The other possible explanation for the timing of Trump’s announcement reflects the ongoing strategy of the Administration to create and advance distractions at times of stress in order to control the media which, for the most part, is happy to play its part. Headlines about an arcane but important nuclear weapons treaty push the Mueller investigation off the “breaking news” newsfeed of TV cable media programs and play into the pre-election Republican strategy of stoking fears of all kinds in the electorate as voters head to the polls.
It seems to me that the answer to “Why now?” is likely a combination of the two options—a policy strategy the right-wing has loved for years is being pushed at a moment when a good distraction is helpful to the wider cause.
WHAT SHOULD WE SAY?
First, arms control treaties are, as a rule, good. It is difficult in the context of the existential threat of nuclear weapons—the arsenals of the US and Russia, if unleashed, would kill hundreds of millions of people in one afternoon and render the earth almost completely uninhabitable within a decade—to make a relative judgment about intermediate threats.
On the other hand, any instrument that constrains the nuclear powers is a good thing. Treaties such as the INF serve a purpose. In addition to getting rid of missiles and launchers back in 1991, the treaty also provided verification and inspection protocols which require communication and cooperation among the adversarial powers—this is a good thing.
At the very least, the INF Treaty serves a good purpose if only in the “things not getting worse” category.
In the decades since its passage, actions on both the US and Russian side have undermined confidence in the treaty—technological advances that were unforeseen thirty years ago challenge the security assurances the treaty was meant to provide.
One possible positive outcome of the Trump administration’s declaration could be a new round of negotiations about security that addresses the issues raised back in 1977 in today’s context. In the meantime, the positive elements of the INF should not be abandoned by either side.
China should be heard. Welcomed to the table if they decide to participate. Should they decline to join the conversation until the US and Russia reduce their stockpiles to relatively parity—around 500 warheads and delivery systems, Russia and the US should listen carefully. Many experts in both countries believe such nuclear force levels are achievable with no reduction in security.
Trump’s initiative, regardless of timing or intent, could have unintended, positive consequences. Republican presidents have been successful in the past in advancing arms control agendas, and nuclear abolitionists can support those efforts as steps on the way to zero.
SO — TALK ABOUT IT
The 1988 INF Treaty grew out of a concern raised 10 years earlier. Before it was finalized, it had sparked conversations between US and Soviet leaders that included proposals for complete nuclear disarmament with an actual target date!

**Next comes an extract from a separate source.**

-15.304], [2.103, 6.295, -15.331], [4.033, 2.738, -15.317], [0.762, 3.146, -14.376], [-1.245, 6.651, -13.885], [-3.458, 10.277, -13.764], [-1.081, 4.235, -12.829], [-3.414, 7.568, -12.75], [2.583, 2.051, -12.77], [-1.262, 9.304, -12.738], [-0.166, 1.332, -12.701], [1.71, 4.906, -12.662], [0.872, 7.456, -12.559], [-0.908, 12.09, -12.47], [-3.087, 7.138, -10.448], [-1.504, 4.442, -10.472], [-1.539, 9.74, -10.414], [3.038, 1.782, -10.423], [-0.01, 1.753, -10.416], [0.072, 7.149, -10.391], [1.559, 4.451, -10.393], [-4.666, 9.751, -10.342], [-1.512, 6.248, -9.858], [0.018, 3.543, -9.784], [-3.096, 8.897, -9.761], [-4.63, 11.529, -9.753], [-1.588, 11.517, -9.742], [0.015, 8.906, -9.731], [1.579, 6.231, -9.739], [3.071, 3.543, -9.732], [-1.529, 6.227, -7.918], [0.003, 3.552, -7.884], [-3.082, 8.885, -7.865], [0.006, 8.892, -7.858], [-4.622, 11.543, -7.86], [-1.556, 11.539, -7.852], [1.554, 6.225, -7.863], [3.075, 3.55, -7.856], [0.002, 5.335, -7.27], [-1.538, 7.994, -7.262], [-3.061, 5.342, -7.259], [-0.005, 10.664, -7.241], [1.534, 2.663, -7.244], [-1.543, 13.317, -7.24], [-1.53, 2.665, -7.243], [-3.088, 10.654, -7.234], [-4.615, 7.996, -5.348], [-3.079, 10.656, -5.344], [-3.069, 5.334, -5.358], [-1.537, 7.991, -5.359], [-1.534, 2.667, -5.35], [-0.0, 5.333, -5.363], [-0.0, -0.001, -5.346], [1.537, 2.665, -5.35], [-1.54, 11.545, -4.715], [1.537, 0.888, -4.715], [0.001, 8.881, -4.724], [-3.075, 8.879, -4.718], [1.539, 6.219, -4.726], [-1.535, 6.219, -4.721], [3.077, 3.553, -4.718], [0.002, 3.558, -4.72], [-1.538, 11.546, -2.831], [1.538, 0.888, -2.831], [0.0, 8.882, -2.831], [-3.077, 8.882, -2.831], [1.538, 6.217, -2.831], [-1.538, 6.217, -2.831], [3.077, 3.553, -2.831], [0.0, 3.553, -2.831], [-3.077, 12.434, -2.204], [0.0, 1.776, -2.204], [-1.538, 9.77, -2.204], [-4.615, 9.77, -2.204], [0.0, 7.105, -2.204], [-3.077, 7.105, -2.204], [1.538, 4.441, -2.204], [-1.538, 4.441, -2.204], [-3.077, 12.434, -0.317], [0.0, 1.776, -0.317], [-1.538, 9.77, -0.317], [-4.615, 9.77, -0.317], [0.0, 7.105, -0.317], [-3.077, 7.105, -0.317], [1.538, 4.441, -0.317], [-1.538, 4.441, -0.317], [-4.615, 7.993, 0.307], [-3.077, 10.658, 0.307], [-3.077, 5.329, 0.307], [-1.538, 7.993, 0.307], [-1.538, 2.664, 0.307], [0.0, 5.329, 0.307], [0.0, 0.0, 0.307], [1.538, 2.664, 0.307], [-4.615, 7.993, 2.2], [-3.077, 10.658, 2.2], [-3.077, 5.329, 2.2], [-1.538, 7.993, 2.2], [-1.538, 2.664, 2.2], [0.0, 5.329, 2.2], [0.0, 0.0, 2.2], [1.538, 2.664, 2.2], [-3.077, 12.434, 2.831], [0.0, 1.776, 2.831], [-1.538, 9.77, 2.831], [-4.615, 9.77, 2.831], [0.0, 7.105, 2.831], [-3.077, 7.105, 2.831], [1.538, 4.441, 2.831], [-1.538, 4.441, 2.831], [-3.075, 12.429, 4.712], [0.0, 1.776, 4.712], [-1.539, 9.762, 4.72], [-4.613, 9.765, 4.715], [-0.002, 7.106, 4.722], [-3.077, 7.1, 4.722], [1.538, 4.443, 4.713], [-1.541, 4.441, 4.718], [-1.534, 11.538, 5.344], [1.538, 0.885, 5.338], [-0.0, 8.88, 5.362], [-3.079, 8.873, 5.355], [1.534, 6.219, 5.353], [-1.538, 6.215, 5.36], [3.075, 3.549, 5.334], [0.001, 3.556, 5.339], [3.071, 3.543, 7.21], [0.003, 3.555, 7.217], [1.533, 0.884, 7.216], [-1.534, 11.537, 7.224], [1.534, 6.219, 7.239], [-3.077, 8.872, 7.242], [-1.535, 6.216, 7.25], [0.002, 8.882, 7.252], [-1.531, 2.66, 7.821], [-3.075, 10.655, 7.837], [4.607, 2.654, 7.836], [1.528, 2.66, 7.85], [-1.535, 7.992, 7.885], [-3.074, 5.332, 7.89], [-0.0, 5.322, 7.893], [-4.617, 7.989, 7.904], [-1.517, 2.653, 9.684], [-3.082, 10.662, 9.709], [4.595, 2.657, 9.715], [1.523, 2.645, 9.739], [-1.53, 8.004, 9.779], [-3.06, 5.334, 9.785], [0.015, 5.319, 9.796], [-4.614, 7.994, 9.816], [-4.642, 11.518, 10.325], [3.057, 3.54, 10.324], [1.588, 6.216, 10.347], [-3.061, 8.906, 10.395], [0.001, 3.528, 10.426], [-1.524, 6.232, 10.435], [-1.561, 11.563, 10.409], [0.013, 8.865, 10.453], [-4.454, 11.232, 12.165], [2.916, 3.844, 12.164], [1.883, 5.915, 12.16], [-3.242, 9.209, 12.255], [-1.526, 6.453, 12.303], [-1.823, 11.686, 12.287], [-0.148, 3.286, 12.332], [-0.06, 8.666, 12.349], [-3.266, 7.34, 13.613], [1.654, 2.459, 13.611], [-0.141, 0.286, 13.644], [-1.538, 4.615, 13.732], [-1.539, 9.904, 13.746], [0.391, 6.611, 13.726], [0.893, 4.377, 15.312], [-3.048, 11.485, 15.328], [-1.126, 7.874, 15.497], [-4.337, 8.096, 16.298], [-2.23, 4.603, 16.429], [-0.229, 1.045, 16.374], [-0.078, 3.527, 17.747], [-2.077, 6.972, 17.806], [-4.223, 10.628, 17.635], [2.251, 4.84, 17.692], [0.172, 8.468, 17.792], [-1.907, 11.977, 17.733], [2.061, 2.384, 18.994], [0.178, 6.003, 19.016], [-2.077, 9.489, 18.902], [-1.217, 2.842, 20.231], [-3.24, 6.344, 20.216], [-5.379, 9.945, 20.14], [-0.981, 5.32, 21.316], [-3.178, 8.844, 21.316], [0.923, 1.653, 21.531], [1.322, 6.686, 21.744], [-0.866, 10.128, 21.291], [3.201, 3.047, 21.41]]}, "structure_relaxed_in_r2scan": {"lattice_angstrom": [[4.615, 2.664, 0.0], [-6.153, 10.658, 0.0], [1.124, -5.707, 38.044]], "species": ["Sb", "Sb", "Sb", "Sb", "Sb", "Sb", "Pt", "Pt", "Pt", "Pt", "Pt", "Pt", "Pt", "Pt", "Si", "Si", "Si", "Si", "Si", "Si", "Si", "Si", "C", "C", "C", "C", "C", "C", "C", "C", "Si", "Si", "Si", "Si", "Si", "Si", "Si", "Si", "C", "C", "C", "C", "C", "C", "C", "C", "Si", "Si", "Si", "Si", "Si", "Si", "Si", "Si", "C", "C", "C", "C", "C", "C", "C", "C", "Si", "Si", "Si", "Si", "Si", "Si", "Si", "Si", "C", "C", "C", "C", "C", "C", "C", "C", "Si", "Si", "Si", "Si", "Si", "Si", "Si", "Si", "C", "C", "C", "C", "C", "C", "C", "C", "Si", "Si", "Si", "Si", "Si", "Si", "Si", "Si", "C", "C", "C", "C", "C", "C", "C", "C", "Si", "Si", "Si", "Si", "Si", "Si", "Si", "Si", "C", "C", "C", "C", "C", "C", "C", "C", "Si", "Si", "Si", "Si", "Si", "Si", "Si", "Si", "C", "C", "C", "C", "C", "C", "C", "C", "Si", "Si", "Si", "Si", "Si", "Si", "Si", "Si", "C", "C", "C", "C", "C", "C", "C", "C", "Si", "Si", "Si", "Si", "Si", "Si", "Si", "Si", "Pt", "Pt", "Pt", "Pt", "Pt", "Pt", "Sb", "Sb", "Sb", "Sb", "Sb", "Sb", "Pt", "Pt", "Pt", "Pt", "Pt", "Pt", "Sb", "Sb", "Sb", "Sb", "Sb", "Sb", "Pt", "Pt", "Pt", "Pt", "Pt", "Pt"], "cartesian_positions_angstrom": [[-0.046, 9.811, -15.303], [2.16, 6.352, -15.344], [3.99, 2.742, -15.296], [0.753, 3.116, -14.381], [-1.171, 6.694, -13.878], [-3.523, 10.223, -13.777], [-1.067, 4.258, -12.853], [-3.403, 7.516, -12.797], [2.591, 2.022, -12.793], [-1.292, 9.3, -12.772], [-0.151, 1.313, -12.696], [1.729, 4.873, -12.653], [0.927, 7.456, -12.515], [-0.932, 12.038, -12.418], [-3.094, 7.137, -10.465], [-1.516, 4.437, -10.488], [-1.531, 9.738, -10.42], [3.035, 1.79, -10.43], [-0.015, 1.744, -10.407], [0.07, 7.143, -10.376], [1.555, 4.451, -10.377], [-4.658, 9.758, -10.321], [-1.516, 6.245, -9.865], [0.012, 3.539, -9.79], [-3.09, 8.895, -9.767], [-4.628, 11.532, -9.744], [-1.588, 11.517, -9.748], [0.015, 8.904, -9.731], [1.573, 6.226, -9.724], [3.066, 3.546, -9.724], [-1.53, 6.227, -7.924], [0.002, 3.548, -7.889], [-3.08, 8.888, -7.871], [0.007, 8.893, -7.861], [-4.619, 11.544, -7.857], [-1.557, 11.538, -7.855], [1.553, 6.222, -7.857], [3.072, 3.551, -7.855], [-0.001, 5.333, -7.264], [-1.537, 7.995, -7.258], [-3.062, 5.342, -7.252], [-0.003, 10.666, -7.238], [1.533, 2.662, -7.235], [-1.542, 13.316, -7.235], [-1.53, 2.665, -7.234], [-3.086, 10.654, -7.226], [-4.616, 7.996, -5.348], [-3.079, 10.656, -5.341], [-3.068, 5.334, -5.357], [-1.538, 7.991, -5.358], [-1.535, 2.667, -5.348], [-0.002, 5.331, -5.362], [-0.002, -0.002, -5.346], [1.535, 2.665, -5.347], [-1.539, 11.545, -4.712], [1.536, 0.888, -4.712], [0.001, 8.881, -4.722], [-3.075, 8.879, -4.715], [1.538, 6.22, -4.722], [-1.535, 6.219, -4.718], [3.076, 3.553, -4.714], [0.0, 3.557, -4.715], [-1.538, 11.546, -2.831], [1.538, 0.888, -2.831], [0.0, 8.882, -2.831], [-3.077, 8.882, -2.831], [1.538, 6.217, -2.831], [-1.538, 6.217, -2.831], [3.077, 3.553, -2.831], [0.0, 3.553, -2.831], [-3.077, 12.434, -2.204], [0.0, 1.776, -2.204], [-1.538, 9.77, -2.204], [-4.615, 9.77, -2.204], [0.0, 7.105, -2.204], [-3.077, 7.105, -2.204], [1.538, 4.441, -2.204], [-1.538, 4.441, -2.204], [-3.077, 12.434, -0.317], [0.0, 1.776, -0.317], [-1.538, 9.77, -0.317], [-4.615, 9.77, -0.317], [0.0, 7.105, -0.317], [-3.077, 7.105, -0.317], [1.538, 4.441, -0.317], [-1.538, 4.441, -0.317], [-4.615, 7.993, 0.307], [-3.077, 10.658, 0.307], [-3.077, 5.329, 0.307], [-1.538, 7.993, 0.307], [-1.538, 2.664, 0.307], [0.0, 5.329, 0.307], [0.0, 0.0, 0.307], [1.538, 2.664, 0.307], [-4.615, 7.993, 2.2], [-3.077, 10.658, 2.2], [-3.077, 5.329, 2.2], [-1.538, 7.993, 2.2], [-1.538, 2.664, 2.2], [0.0, 5.329, 2.2], [0.0, 0.0, 2.2], [1.538, 2.664, 2.2], [-3.077, 12.434, 2.831], [0.0, 1.776, 2.831], [-1.538, 9.77, 2.831], [-4.615, 9.77, 2.831], [0.0, 7.105, 2.831], [-3.077, 7.105, 2.831], [1.538, 4.441, 2.831], [-1.538, 4.441, 2.831], [-3.076, 12.432, 4.711], [-0.002, 1.777, 4.711], [-1.539, 9.766, 4.72], [-4.614, 9.767, 4.714], [-0.003, 7.107, 4.721], [-3.078, 7.102, 4.722], [1.536, 4.444, 4.712], [-1.542, 4.444, 4.718], [-1.534, 11.542, 5.343], [1.536, 0.887, 5.334], [-0.002, 8.882, 5.362], [-3.078, 8.875, 5.354], [1.532, 6.22, 5.352], [-1.539, 6.218, 5.361], [3.073, 3.55, 5.332], [-0.002, 3.558, 5.337], [3.067, 3.544, 7.208], [-0.002, 3.556, 7.216], [1.527, 0.886, 7.212], [-1.535, 11.541, 7.226], [1.531, 6.222, 7.24], [-3.078, 8.874, 7.244], [-1.537, 6.219, 7.253], [0.001, 8.885, 7.255], [-1.537, 2.661, 7.815], [-3.079, 10.659, 7.828], [4.602, 2.658, 7.836], [1.524, 2.659, 7.841], [-1.534, 7.996, 7.891], [-3.076, 5.335, 7.888], [-0.003, 5.324, 7.888], [-4.616, 7.992, 7.904], [-1.534, 2.649, 9.678], [-3.089, 10.667, 9.695], [4.588, 2.662, 9.721], [1.513, 2.646, 9.732], [-1.531, 8.009, 9.79], [-3.067, 5.33, 9.789], [0.008, 5.315, 9.798], [-4.612, 8.002, 9.823], [-4.644, 11.524, 10.321], [3.04, 3.542, 10.318], [1.58, 6.208, 10.351], [-3.058, 8.925, 10.396], [-0.016, 3.521, 10.406], [-1.53, 6.23, 10.438], [-1.566, 11.562, 10.389], [0.014, 8.871, 10.468], [-4.459, 11.25, 12.17], [2.866, 3.82, 12.167], [1.846, 5.912, 12.176], [-3.174, 9.262, 12.259], [-1.56, 6.37, 12.311], [-1.85, 11.657, 12.256], [-0.168, 3.264, 12.308], [0.01, 8.72, 12.373], [-3.215, 7.412, 13.609], [1.6, 2.459, 13.62], [-0.162, 0.239, 13.59], [-1.531, 4.566, 13.737], [-1.475, 9.931, 13.765], [0.335, 6.691, 13.666], [0.844, 4.404, 15.333], [-2.993, 11.552, 15.344], [-1.164, 7.848, 15.54], [-4.346, 8.106, 16.256], [-2.221, 4.597, 16.453], [-0.178, 1.08, 16.318], [-0.087, 3.605, 17.875], [-2.011, 6.919, 17.898], [-4.185, 10.58, 17.588], [2.301, 4.8, 17.646], [0.18, 8.52, 17.768], [-1.909, 12.007, 17.787], [2.026, 2.335, 18.999], [0.275, 6.043, 19.089], [-2.072, 9.487, 18.903], [-1.199, 2.825, 20.234], [-3.196, 6.354, 20.238], [-5.344, 9.954, 20.136], [-0.983, 5.282, 21.343], [-3.158, 8.881, 21.359], [0.941, 1.604, 21.64], [1.317, 6.66, 21.71], [-0.82, 10.101, 21.237], [3.201, 3.049, 21.311]]}}], "notes_on_the_results": {"notes": ["the search could add or remove atoms at the chemical potentials given, as if from a reservoir, and the interface energy includes what that gained; had the two crystals been their only source, with pure elements left over, the same cells would give 1.61 J/m², or less if those elements reacted in turn"]}, "run_times": ["structure search with the learned potential PET-MAD, 2 runs (157 to 196 atoms): 682 to 881 s each on 16 vCPUs (AMD EPYC, Intel Xeon).", "r²SCAN relaxation in our DFT code, 2 runs (157 to 196 atoms): 197 to 1,031 s each on 16 vCPUs (Intel Xeon).", "r²SCAN single point in our DFT code (157 atoms): 604 s on 16 vCPUs (Intel Xeon).", "r²SCAN single point in our DFT code (196 atoms): 281 s on 16 vCPUs (Intel Xeon)."]}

Any effort to rework the INF Treaty should address security concerns of Russia and Europe and should consider radical but achievable proposals—like the closure of NATO nuclear-equipped bases in Germany, Turkey, Netherlands, Belgium and Italy matched by Russian actions to reduce the ten-minute threat posed by current Russian missile systems.
If, in the course of these discussions, other arms control or disarmament proposals arise, they should be considered in the context of the global desire to eliminate all nuclear threats reflected in the Treaty on the Prohibition of Nuclear Weapons approved by 122 countries at the United Nations in 2017. That Treaty is currently making its way through the ratification and accession processes in dozens of countries.
While the negotiations happen, stability is of critical importance—intemperate language or actions should be avoided on all sides. The issue of nuclear weapons and global security is too important to play politics with.